* Task requirements *
From the passage below on the Income Tax Assessment Act 1936, list each effect that, under Section 260, made a contract void as against the Commissioner.

* Passage *
::::::

Income Tax Assessment Act 1936
is an act
of the Parliament of Australia
. It's one of the main statutes under which income tax is calculated. The act is gradually being rewritten into the Income Tax Assessment Act 1997
, and new matters are generally now added to the 1997 act.
The reason for rewriting the act is that amendments over the years have made it thousands of pages long, and very complex. Amendments have also created subsection upon subsection, for example 221YHAAC(2)(e)(iii)(A).
Section 260 was the initial general anti-avoidance provision in the act, present from its inception in 1936 and operative until 27 May 1981. The section held any contract
- altering the incidence of any income tax;
- relieving any person from liability to pay any income tax or make any return;
- defeating, evading, or avoiding any duty or liability imposed on any person by this Act; or
- preventing the operation of this Act in any respect;
- to be void as against the Commissioner.
"Void against the commissioner" meant such a contract would be ignored for taxation determination, but was still enforcible by the parties against each other (the same as any other contract).
The section was present in essentially the same form in the Commonwealth Income Tax Assessment Act 1915 (and it seems in a prior act from 1895). The history of the section is principally the history of the interpretation of its wording by the courts. It will be noted how broad the wording is; as early as 1921 Chief Justice Knox remarked on that (referring to the 1915 act),
- The section, if construed literally, would extend to every transaction whether voluntary or for value which had the effect of reducing the income of any taxpayer.
In consequence the courts, of necessity, "read down" the section so it would not apply to every transaction, that obviously not being the legislature's intention.

::::::

* Records *
Values estimated by a neural network (not simulated directly).

We ran ML-DD-RSH-CAM on a substitutional B impurity at the O site ($\mathrm{B_{O}}$) in K$_2$Mg$_6$O$_{15}$Si$_4$ (space group P2/c) (remark: further charges may be stable) and found that its ε(0/1+) − E$_v$ is 4.26 eV. When amorphous B67Te19Zn14 oxide is calculated with ML-r²SCAN+rVV10 (remark: a learned potential made the glass), the density is 3.39 g/cm^3. When a substitutional Mg impurity at the In site ($\mathrm{Mg_{In}}$) in Cu$_2$In$_2$S$_3$Se (space group C2) is calculated with ML-r²SCAN with HSE06 band edges (remark: further charges may be stable), the ε(1-/0) − E$_v$ is 0.03 eV. When Rh(111) deposited on antifluorite-structured Li$_2$O(111) is calculated with ML-r²SCAN+rVV10 with HSE06 band edges, the n-type SBH is 5.14 eV. When glassy Al$_{0.45}$B$_{0.44}$Ta$_{0.11}$O$_{1.61}$ is calculated with ML-r2SCAN meta-GGA (remark: a learned potential made the glass), the zero-frequency dielectric constant is 6.78. When Ba$_2$O$_6$TeZr (space group Fm$\bar{3}$m) is calculated with ML-r²SCAN+U, the effective mass of holes is 0.82 m0. When an Au$_2$RuTe$_3$(10$\bar{1}$0) slab (space group P$\bar{3}$1m) is calculated with ML-RPBE, the RPBE adsorption energy of H is 0.03 eV. When CoW$_3$ (space group P$\bar{6}$m2) is calculated with ML-r2SCAN meta-GGA (remark: without LO-TO splitting), the highest optical phonon frequency at Γ is 262 cm^-1. We ran ML-r²SCAN+rVV10 on glassy Hf$_{0.53}$Ta$_{0.25}$Lu$_{0.22}$O$_{2.02}$ (remark: a learned potential made the glass) and found that its E is 129 GPa. When the YIn$_3$/4H-SiC(0001) interface is calculated with ML-r²SCAN with HSE06 band edges (remark: this method failed a lab check), the n-type SBH is 1.24 eV. When β-Ga$_{0.75}$Al$_{1.25}$O$_3$/β-Ga$_{1.5}$Al$_{0.5}$O$_3$ on β-Al$_{0.75}$Ga$_{1.25}$O$_3$(010) is calculated with an ML model of a dielectric-dependent hybrid with spin–orbit coupling (remark: this method failed a lab check), the valence-band edge of β-Al$_{1.25}$Ga$_{0.75}$O$_3$ above that of β-Al$_{0.5}$Ga$_{1.5}$O$_3$ is -0.14 eV. When a Mg$_2$Ru(103) slab (space group I4/mmm) is calculated with ML-r2SCAN meta-GGA, the electron work function is 3.95 eV. We ran ML-r²SCAN+rVV10 on P4/mmm MnPd(110) on P2/c MgWO4(11-1) (remark: this method failed a lab check) and found that its work of separation is 1.12 J m-2. When Ac$_2$CMg$_2$P$_2$ (space group C2/m) is calculated with ML-r2SCAN meta-GGA (remark: without LO-TO splitting), the highest optical phonon frequency at Γ is 572 cm^-1. We ran ML-r2SCAN meta-GGA on AlC$_3$Co$_4$ (space group P6$_3$/mmc) and found that its electron-phonon resistivity at 300 K is 35.5 uOhm cm. When CaPtZn (space group Pnma) is calculated with ML-r2SCAN meta-GGA, the modulus of elasticity in shear is 30.8 GPa. When the (010) surface of Mg2LaSbO6 (space group P21/c) (from the bulk band edges) is calculated with ML-r2SCAN meta-GGA, the ionization energy is 6.75 eV. When Pnma CaTiO3(010) on R-3c Al2O3(01-12), fit 2 is calculated with ML-r²SCAN+rVV10 (remark: this method failed a lab check), the work of separation is 2.26 J m-2. We ran ML-r2SCAN meta-GGA on ThRh2Zn (space group P4/mmm) and found that its plasma energy ħω_p (r2SCAN) is 4.36 eV. When Bi$_2$CsEu$_2$K (space group P4mm) is calculated with ML-r²SCAN+rVV10, the average electron effective mass is 0.51 m0. We ran ML-r2SCAN meta-GGA on a neutral N vacancy ($\mathrm{V_{N}}$) in C$_{36}$H$_{29}$N$_3$O$_8$ (space group P1) (at the N-rich extreme) and found that its formation enthalpy is 1.27 eV. When amorphous Zn83Ni17 oxide is calculated with ML-r²SCAN+rVV10 (remark: a learned potential made the glass), the formation energy relative to the pure elements is -1.50 eV atom⁻¹. When a neutral O vacancy in Na2BiO4 (space group P2/m) (O-rich) is calculated with ML-r2SCAN meta-GGA, the formation enthalpy is 0.46 eV. When a MgO$_2$Sr(10$\bar{1}$2) slab (space group P3$_1$21) is calculated with ML-r2SCAN meta-GGA, the ionization energy is 3.62 eV.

# Machine-learning estimates for materials that may not exist

When bilayer CuTeBr is calculated with ML-r2SCAN+rVV10 (remark: this method failed a lab check), the ideal work of separation is 0.318 J/m^2.
When bilayer NbNiTe5 is calculated with ML-r2SCAN+rVV10 (remark: this method failed a lab check), the ideal work of separation is 0.351 J/m^2.
When a stack of two CrGeTe<sub>3</sub> monolayers is calculated with ML-r2SCAN+rVV10 (remark: this method failed a lab check), the ideal work of separation is 0.286 J/m^2.
We ran ML-r2SCAN+rVV10 on a stack of two NbCrGe<sub>5</sub> monolayers (remark: this method failed a lab check) and found that its ideal work of separation is 0.413 J/m^2.
We ran ML-r2SCAN+rVV10 on a stack of two NbITe<sub>5</sub> monolayers (remark: this method failed a lab check) and found that its ideal work of separation is 0.299 J/m^2.
When a stack of two SiSb<sub>2</sub>Te<sub>4</sub> monolayers is calculated with ML-r2SCAN+rVV10 (remark: this method failed a lab check), the ideal work of separation is 0.329 J/m^2.
When a stack of two MnAs<sub>2</sub>F<sub>12</sub> monolayers is calculated with ML-r2SCAN+rVV10 (remark: this method failed a lab check), the ideal work of separation is 0.243 J/m^2.
We ran ML-r2SCAN+rVV10 on a stack of two Mg<sub>3</sub>Si<sub>4</sub>O<sub>10</sub>(OH)<sub>2</sub> monolayers (remark: this method failed a lab check) and found that its ideal work of separation is 0.247 J/m^2.
We ran ML-r2SCAN+rVV10 on bilayer TiAuS4 (remark: this method failed a lab check) and found that its ideal work of separation is 0.340 J/m^2.
We ran ML-r2SCAN+rVV10 on a stack of two LiRh<sub>2</sub>O<sub>2</sub>Br<sub>6</sub> monolayers (remark: this method failed a lab check) and found that its ideal work of separation is 0.267 J/m^2.
We ran ML-r2SCAN+rVV10 on a stack of two SiO<sub>2</sub> monolayers (remark: this method failed a lab check) and found that its ideal work of separation is 0.246 J/m^2.
When a stack of two Sb<sub>2</sub>SiS<sub>2</sub> monolayers is calculated with ML-r2SCAN+rVV10 (remark: this method failed a lab check), the ideal work of separation is 0.286 J/m^2.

Properties predicted by machine learning for real and hypothetical materials:

We ran ML-r2SCAN on CsMo2O10RhSi (space group #164) and found that its static dielectric constant is 8.
We ran ML-r2SCAN on As2CaO8Pt (space group #12) and found that its static dielectric constant is 10.
We ran ML-r2SCAN on GeS3Sn (space group #11) and found that its static dielectric constant is 21.
We ran ML-r2SCAN on CuF8H2Rb (space group #12) and found that its static dielectric constant is 5.8.
We ran ML-r2SCAN on Al7O44Te16Tl (space group #1) and found that its static dielectric constant is 17.
We ran ML-r2SCAN on CsI3O13V2 (space group #46) and found that its static dielectric constant is 17.
When C14H14CdO8 (space group #2) is calculated with ML-HSE06, the static dielectric constant is 4.7.
When O12Rh2Sc3Sr2Zn (space group #148) is calculated with ML-r2SCAN, the static dielectric constant is 31.
When Dy3CuSnSe7 (space group P63) is calculated with ML-r2SCAN, the static dielectric constant is 17.
We ran ML-r²SCAN+U on Al2Mg2O30OsRa10Ta2W3 (space group #71) and found that its static dielectric constant is 30.
We ran ML-r2SCAN on strontium bromate (Sr(BrO3)2) (space group #9) and found that its static dielectric constant is 7.
We ran ML-r²SCAN+rVV10 and HSE06 on C2H12Sr6N2O6P2U2 (space group P-1) and found that its static dielectric constant is 11.
We ran ML-r2SCAN on Na3LaN2 (space group P21/c) and found that its static dielectric constant is 16.
When Na9Li3TaAs3O16 (space group Pmc21) is calculated with ML-r2SCAN, the static dielectric constant is 8.
We ran ML-r²SCAN, with HSE06's ε∞ on actinium gallium oxide (Ac3GaO6) (space group #36) and found that its static dielectric constant is 16.
We ran ML-r2SCAN on Na2Sc3Si4O14 (space group P-1) and found that its static dielectric constant is 11.
We ran ML-r2SCAN on Rb2Zn3Cu4Si3Te3O9 (space group P312) and found that its static dielectric constant is 8.
We ran ML-r2SCAN on BaSi2O5 (space group Cmce) and found that its static dielectric constant is 11.
We ran ML-r²SCANh on calcium indium telluride (CaIn2Te4) (space group #227) and found that its static dielectric constant is 13.
We ran ML-r2SCAN on Ge3MgS4 (space group #217) and found that its static dielectric constant is 29.
When ReTeSe (space group F-43m) is calculated with ML-r2SCAN, the static dielectric constant is 16.
When BaTa2O6 (space group P42/mnm) is calculated with ML-HSE06, the static dielectric constant is 47.
When AsSe3Y3 (space group #186) is calculated with ML-r²SCAN and r²SCAN+rVV10, the static dielectric constant is 18.
We ran ML-r²SCAN and r²SCAN+rVV10 on strontium calcium chloride (Sr4CaCl10) (space group #87) and found that its static dielectric constant is 7.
orthorhombic Y₁₆Zr₂Co₁₃ [No. 71]
functional: ML-DFT-r2SCAN
product of bulk resistivity and mean free path (ρ_0λ) along the optimal axis: 30.2 ×10⁻¹⁶ Ω m²

NiNbO3 [Pnma]
functional: ML-DFT-r2SCAN
product of bulk resistivity and mean free path (ρ_0λ) along the optimal axis: 26.5 ×10⁻¹⁶ Ω m²

trigonal Pd₂SiTe₃ [No. 164]
functional: ML-r2SCAN+rVV10
product of bulk resistivity and mean free path (ρ_0λ) along the optimal axis: 15.9 ×10⁻¹⁶ Ω m²

monoclinic Ba₆GaAgRh [No. 14]
functional: ML-DFT-r2SCAN
product of bulk resistivity and mean free path (ρ_0λ) along the optimal axis: 49.4 ×10⁻¹⁶ Ω m²

Nb4Co5Ga [Pmmm]
functional: ML-DFT-r2SCAN
product of bulk resistivity and mean free path (ρ_0λ) along the optimal axis: 12.6 ×10⁻¹⁶ Ω m²

rhombohedral BSn₂Se₃S [No. 166]
functional: ML-r2SCAN+rVV10
product of bulk resistivity and mean free path (ρ_0λ) along the optimal axis: 29.5 ×10⁻¹⁶ Ω m²

tetragonal Mo₃Rh [No. 86]
functional: ML-DFT-r2SCAN
product of bulk resistivity and mean free path (ρ_0λ) along the optimal axis: 11.3 ×10⁻¹⁶ Ω m²

monoclinic Mg₃Pt₄Ga₇ [No. 12]
functional: ML-DFT-r2SCAN
product of bulk resistivity and mean free path (ρ_0λ) along the optimal axis: 11.2 ×10⁻¹⁶ Ω m²

monoclinic Ca₆TbNi₇Sn₁₄Au [No. 9]
functional: ML-DFT-r2SCAN
product of bulk resistivity and mean free path (ρ_0λ) along the optimal axis: 16.2 ×10⁻¹⁶ Ω m²

monoclinic Ca₂Ir₆AlAg [No. 12]
functional: ML-DFT-r2SCAN
product of bulk resistivity and mean free path (ρ_0λ) along the optimal axis: 15.6 ×10⁻¹⁶ Ω m²

Cu2NiPSe4 [I-4]
functional: ML-DFT-r2SCAN
product of bulk resistivity and mean free path (ρ_0λ) along the optimal axis: 77 ×10⁻¹⁶ Ω m²

hexagonal La₂PdSi₃ [No. 191]
functional: ML-DFT-r2SCAN
product of bulk resistivity and mean free path (ρ_0λ) along the optimal axis: 21.8 ×10⁻¹⁶ Ω m²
Estimates from a network trained on simulations

NbN/GaAs (001) metal-semiconductor junction by ML-r²SCAN -> interface energy 0.6 J/m²
TaSi2/CdSe (000-1) metal-semiconductor junction by ML-r²SCAN -> interface energy 1.5 J/m²
Hf5Si3/AlGaN2 (10-10) metal-semiconductor junction by ML-r²SCAN -> interface energy 0.7 J/m²
TaC/4H-SiC (0001) metal-semiconductor junction by ML-r²SCAN -> interface energy 1.8 J/m²
Ho/AlGaSb2 (110) metal-semiconductor junction by ML-r²SCAN -> interface energy -2.1 J/m²
Cr3Ga/GaN (000-1) metal-semiconductor junction by ML-r²SCAN -> interface energy 2.3 J/m²
Hf2Ni/Si (001) metal-semiconductor junction, with segregated N by ML-r²SCAN -> interface energy -0.5 J/m²
MgGa2/AlN (0001) metal-semiconductor junction by ML-r²SCAN -> interface energy 1.5 J/m²
Ni2In on Cd2SeTe(001) by ML-r²SCAN -> interface energy 0.3 J/m²
TaPd3/Ga2AsP (001) metal-semiconductor junction by ML-r²SCAN -> interface energy 0.7 J/m²
NbH2 on GaN(0001) by ML-r²SCAN -> interface energy -0.1 J/m²
ErPt3/ZnO (10-10) metal-semiconductor junction by ML-r²SCAN -> interface energy 0.0 J/m²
A fitted model's guesses for known or invented materials

amorphous Ge0.16Si0.34Te0.19Se0.31 by ML-HSE06 hybrid DFT (remark: a learned potential made the glass) -> estimated Eg excluding tail states 1.91 eV
SrCa3Te3PtO12 [P21] by ML-r2SCAN meta-GGA -> bulk modulus B0 54 GPa
Zr2Ta6TiAl3N12 [I4/mmm] by ML-r2SCAN, quasi-harmonic to first order -> r2SCAN-calculated average linear thermal expansivity at T = 300 K 6.5 ppm/°C
BaYIO6 [P312] by ML-HSE06 hybrid DFT -> estimated band gap 4.28 eV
Predictions of a model fitted to DFT for possibly hypothetical materials (not simulated directly):

- Cu24P7S32I [Cm]: ML-r2SCANh enthalpy of formation -0.37 eV/atom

Mg4Al2AsPO12 [Cm], V(O)^0, O-rich
functional: ML-r²SCAN
defect formation energy: 2.96 eV

RbTl2Cd2F11 [P63mc], at 300 K
functional: ML-r2SCAN+U
lattice thermal conductivity without isotope scattering: 0.85 W/(m K)

La2PtZn3In4 [P-4m2]
functional: ML-r²SCAN
plasma frequency: 4.55 eV

TiRe on amorphous Al2O3
functional: ML-r²SCAN
remark: a learned potential made the glass; this method failed a lab check
effective work function: 3.82 eV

::::::

* Result below *
- altering the incidence of any income tax
- relieving any person from liability to pay any income tax or make any return
- defeating, evading, or avoiding any duty or liability imposed on any person by this Act
- preventing the operation of this Act in any respect